| Work order |
Looking at the data below, report how many lines contain "point", with no other words.

Records from a collection:
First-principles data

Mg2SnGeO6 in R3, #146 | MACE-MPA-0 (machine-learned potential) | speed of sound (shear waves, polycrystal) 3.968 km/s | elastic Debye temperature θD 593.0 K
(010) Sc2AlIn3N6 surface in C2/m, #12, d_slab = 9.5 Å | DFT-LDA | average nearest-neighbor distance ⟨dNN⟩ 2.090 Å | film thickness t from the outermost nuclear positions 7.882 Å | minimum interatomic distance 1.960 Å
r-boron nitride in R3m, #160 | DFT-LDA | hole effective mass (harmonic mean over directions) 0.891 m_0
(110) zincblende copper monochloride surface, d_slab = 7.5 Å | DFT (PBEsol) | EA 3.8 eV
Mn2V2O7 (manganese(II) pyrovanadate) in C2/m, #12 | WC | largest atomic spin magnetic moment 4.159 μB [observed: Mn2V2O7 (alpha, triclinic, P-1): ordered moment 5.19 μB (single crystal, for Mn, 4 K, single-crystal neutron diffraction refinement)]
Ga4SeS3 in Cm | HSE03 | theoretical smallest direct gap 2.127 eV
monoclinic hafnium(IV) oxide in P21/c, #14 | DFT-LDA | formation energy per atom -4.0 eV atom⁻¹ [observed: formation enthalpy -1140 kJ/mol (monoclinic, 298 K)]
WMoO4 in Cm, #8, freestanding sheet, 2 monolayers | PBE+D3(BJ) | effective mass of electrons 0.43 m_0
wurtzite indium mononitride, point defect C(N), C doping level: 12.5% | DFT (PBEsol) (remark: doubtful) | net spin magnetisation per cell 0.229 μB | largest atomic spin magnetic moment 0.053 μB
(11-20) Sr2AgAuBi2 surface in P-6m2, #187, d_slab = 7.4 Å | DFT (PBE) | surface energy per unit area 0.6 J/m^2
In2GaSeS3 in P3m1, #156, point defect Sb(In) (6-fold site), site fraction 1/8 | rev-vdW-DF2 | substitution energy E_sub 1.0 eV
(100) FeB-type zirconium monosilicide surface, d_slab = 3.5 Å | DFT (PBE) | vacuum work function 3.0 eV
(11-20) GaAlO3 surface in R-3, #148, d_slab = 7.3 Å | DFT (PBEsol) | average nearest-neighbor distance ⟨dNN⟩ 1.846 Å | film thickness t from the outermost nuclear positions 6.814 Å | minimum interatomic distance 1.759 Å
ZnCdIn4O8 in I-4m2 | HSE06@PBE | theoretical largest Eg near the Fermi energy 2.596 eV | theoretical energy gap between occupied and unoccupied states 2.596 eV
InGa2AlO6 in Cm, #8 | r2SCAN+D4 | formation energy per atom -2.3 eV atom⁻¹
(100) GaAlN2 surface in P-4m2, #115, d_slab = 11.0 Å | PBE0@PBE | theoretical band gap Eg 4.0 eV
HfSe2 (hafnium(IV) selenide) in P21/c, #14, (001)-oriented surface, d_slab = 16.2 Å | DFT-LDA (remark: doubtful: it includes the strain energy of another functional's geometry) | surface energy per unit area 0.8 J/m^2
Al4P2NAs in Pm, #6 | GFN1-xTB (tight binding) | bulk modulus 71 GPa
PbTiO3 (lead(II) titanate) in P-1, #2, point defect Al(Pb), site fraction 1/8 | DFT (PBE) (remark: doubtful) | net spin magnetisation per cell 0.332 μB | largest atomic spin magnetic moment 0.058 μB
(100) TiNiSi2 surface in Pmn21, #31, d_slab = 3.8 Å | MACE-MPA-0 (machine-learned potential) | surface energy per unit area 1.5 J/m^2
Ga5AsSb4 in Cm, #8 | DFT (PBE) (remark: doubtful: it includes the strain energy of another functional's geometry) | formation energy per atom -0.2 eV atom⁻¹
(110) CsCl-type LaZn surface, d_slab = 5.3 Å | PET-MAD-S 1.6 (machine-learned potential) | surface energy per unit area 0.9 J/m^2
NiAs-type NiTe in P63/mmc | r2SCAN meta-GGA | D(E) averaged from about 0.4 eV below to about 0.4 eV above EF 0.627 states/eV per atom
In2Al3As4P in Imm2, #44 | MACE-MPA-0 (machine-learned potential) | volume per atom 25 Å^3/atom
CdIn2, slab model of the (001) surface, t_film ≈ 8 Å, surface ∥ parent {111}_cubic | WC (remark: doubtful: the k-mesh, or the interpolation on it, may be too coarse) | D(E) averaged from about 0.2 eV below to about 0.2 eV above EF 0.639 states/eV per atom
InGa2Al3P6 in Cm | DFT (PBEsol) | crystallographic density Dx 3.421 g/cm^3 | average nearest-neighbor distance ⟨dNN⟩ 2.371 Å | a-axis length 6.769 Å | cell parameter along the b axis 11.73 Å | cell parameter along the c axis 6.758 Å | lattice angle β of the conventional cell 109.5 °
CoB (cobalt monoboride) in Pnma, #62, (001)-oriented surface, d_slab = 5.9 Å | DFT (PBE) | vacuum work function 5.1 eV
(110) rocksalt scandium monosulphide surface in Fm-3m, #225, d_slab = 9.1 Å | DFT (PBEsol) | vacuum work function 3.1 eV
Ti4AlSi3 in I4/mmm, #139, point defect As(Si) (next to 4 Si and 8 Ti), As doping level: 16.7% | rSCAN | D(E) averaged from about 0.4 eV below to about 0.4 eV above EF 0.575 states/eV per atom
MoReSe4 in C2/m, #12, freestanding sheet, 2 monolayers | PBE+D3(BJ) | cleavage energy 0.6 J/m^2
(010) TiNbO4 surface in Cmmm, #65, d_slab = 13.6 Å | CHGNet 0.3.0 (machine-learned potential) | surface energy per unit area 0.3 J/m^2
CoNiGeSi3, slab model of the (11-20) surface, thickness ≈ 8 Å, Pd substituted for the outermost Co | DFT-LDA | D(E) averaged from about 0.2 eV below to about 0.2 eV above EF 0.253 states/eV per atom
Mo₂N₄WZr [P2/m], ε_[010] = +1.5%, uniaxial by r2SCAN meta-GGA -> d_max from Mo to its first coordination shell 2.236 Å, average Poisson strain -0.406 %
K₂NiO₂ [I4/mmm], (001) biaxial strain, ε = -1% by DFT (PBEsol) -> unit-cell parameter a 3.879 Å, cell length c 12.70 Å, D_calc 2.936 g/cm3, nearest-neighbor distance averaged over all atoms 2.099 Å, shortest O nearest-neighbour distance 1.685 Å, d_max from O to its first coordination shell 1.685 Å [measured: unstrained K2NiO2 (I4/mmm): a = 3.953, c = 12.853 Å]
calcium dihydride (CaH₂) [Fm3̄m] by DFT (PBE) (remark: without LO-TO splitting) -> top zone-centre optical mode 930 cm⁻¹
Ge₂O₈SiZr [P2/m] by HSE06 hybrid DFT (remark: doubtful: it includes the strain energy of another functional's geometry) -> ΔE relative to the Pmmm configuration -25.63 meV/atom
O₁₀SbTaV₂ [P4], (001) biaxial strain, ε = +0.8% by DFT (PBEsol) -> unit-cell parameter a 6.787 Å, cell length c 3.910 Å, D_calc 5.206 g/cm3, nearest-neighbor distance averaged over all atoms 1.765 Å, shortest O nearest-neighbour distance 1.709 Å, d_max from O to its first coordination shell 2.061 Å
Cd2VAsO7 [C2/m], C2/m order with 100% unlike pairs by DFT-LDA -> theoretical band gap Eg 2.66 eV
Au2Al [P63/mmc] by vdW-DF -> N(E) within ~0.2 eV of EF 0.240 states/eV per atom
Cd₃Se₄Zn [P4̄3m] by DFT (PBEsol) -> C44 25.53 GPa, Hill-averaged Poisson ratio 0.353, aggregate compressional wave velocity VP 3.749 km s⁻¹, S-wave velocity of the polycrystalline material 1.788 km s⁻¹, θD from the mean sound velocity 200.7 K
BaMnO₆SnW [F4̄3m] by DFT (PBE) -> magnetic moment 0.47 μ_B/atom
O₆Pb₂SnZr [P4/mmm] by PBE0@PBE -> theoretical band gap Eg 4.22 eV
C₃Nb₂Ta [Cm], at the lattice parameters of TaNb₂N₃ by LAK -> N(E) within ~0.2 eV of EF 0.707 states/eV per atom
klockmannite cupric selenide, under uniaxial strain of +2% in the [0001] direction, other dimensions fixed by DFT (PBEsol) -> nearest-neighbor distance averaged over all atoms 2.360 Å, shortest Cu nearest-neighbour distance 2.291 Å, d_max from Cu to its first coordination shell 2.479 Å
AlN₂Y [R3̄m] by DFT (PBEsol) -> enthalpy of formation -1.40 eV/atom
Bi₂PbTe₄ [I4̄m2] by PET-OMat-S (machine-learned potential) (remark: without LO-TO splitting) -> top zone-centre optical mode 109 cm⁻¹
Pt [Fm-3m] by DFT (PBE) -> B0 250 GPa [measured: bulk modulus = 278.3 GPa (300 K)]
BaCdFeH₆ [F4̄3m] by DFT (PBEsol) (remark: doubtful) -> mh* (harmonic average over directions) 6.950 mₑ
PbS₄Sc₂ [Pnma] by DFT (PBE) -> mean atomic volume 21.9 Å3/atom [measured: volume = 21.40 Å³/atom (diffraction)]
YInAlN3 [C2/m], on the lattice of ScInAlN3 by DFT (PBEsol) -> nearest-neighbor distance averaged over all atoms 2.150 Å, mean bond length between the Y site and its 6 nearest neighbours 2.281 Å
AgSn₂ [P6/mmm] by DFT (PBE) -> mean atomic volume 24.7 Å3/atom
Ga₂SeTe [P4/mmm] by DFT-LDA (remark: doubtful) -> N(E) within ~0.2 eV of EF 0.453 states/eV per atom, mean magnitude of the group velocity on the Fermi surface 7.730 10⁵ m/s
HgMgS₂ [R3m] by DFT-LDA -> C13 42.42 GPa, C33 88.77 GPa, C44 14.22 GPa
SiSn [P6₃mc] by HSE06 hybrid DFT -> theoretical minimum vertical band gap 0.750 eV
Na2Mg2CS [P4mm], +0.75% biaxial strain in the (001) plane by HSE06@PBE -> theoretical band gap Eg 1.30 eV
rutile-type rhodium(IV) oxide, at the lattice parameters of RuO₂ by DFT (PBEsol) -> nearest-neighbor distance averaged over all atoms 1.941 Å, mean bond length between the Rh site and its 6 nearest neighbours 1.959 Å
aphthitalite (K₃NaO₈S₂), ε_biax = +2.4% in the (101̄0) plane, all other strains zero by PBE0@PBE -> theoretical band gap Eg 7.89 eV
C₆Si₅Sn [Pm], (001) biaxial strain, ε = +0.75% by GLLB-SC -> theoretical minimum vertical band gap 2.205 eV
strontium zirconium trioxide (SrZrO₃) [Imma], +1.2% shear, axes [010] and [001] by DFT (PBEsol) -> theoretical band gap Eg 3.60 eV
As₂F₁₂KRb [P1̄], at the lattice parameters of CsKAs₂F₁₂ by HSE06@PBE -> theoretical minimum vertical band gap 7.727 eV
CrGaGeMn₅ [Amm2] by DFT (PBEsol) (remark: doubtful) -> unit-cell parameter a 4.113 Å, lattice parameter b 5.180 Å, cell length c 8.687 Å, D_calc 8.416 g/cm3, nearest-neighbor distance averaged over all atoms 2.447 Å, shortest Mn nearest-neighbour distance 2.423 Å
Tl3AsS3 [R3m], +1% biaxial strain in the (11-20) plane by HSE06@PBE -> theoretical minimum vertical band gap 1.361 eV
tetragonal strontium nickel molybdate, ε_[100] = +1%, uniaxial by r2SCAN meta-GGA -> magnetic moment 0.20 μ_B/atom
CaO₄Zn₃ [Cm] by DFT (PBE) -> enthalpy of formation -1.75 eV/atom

| Solved problem |
4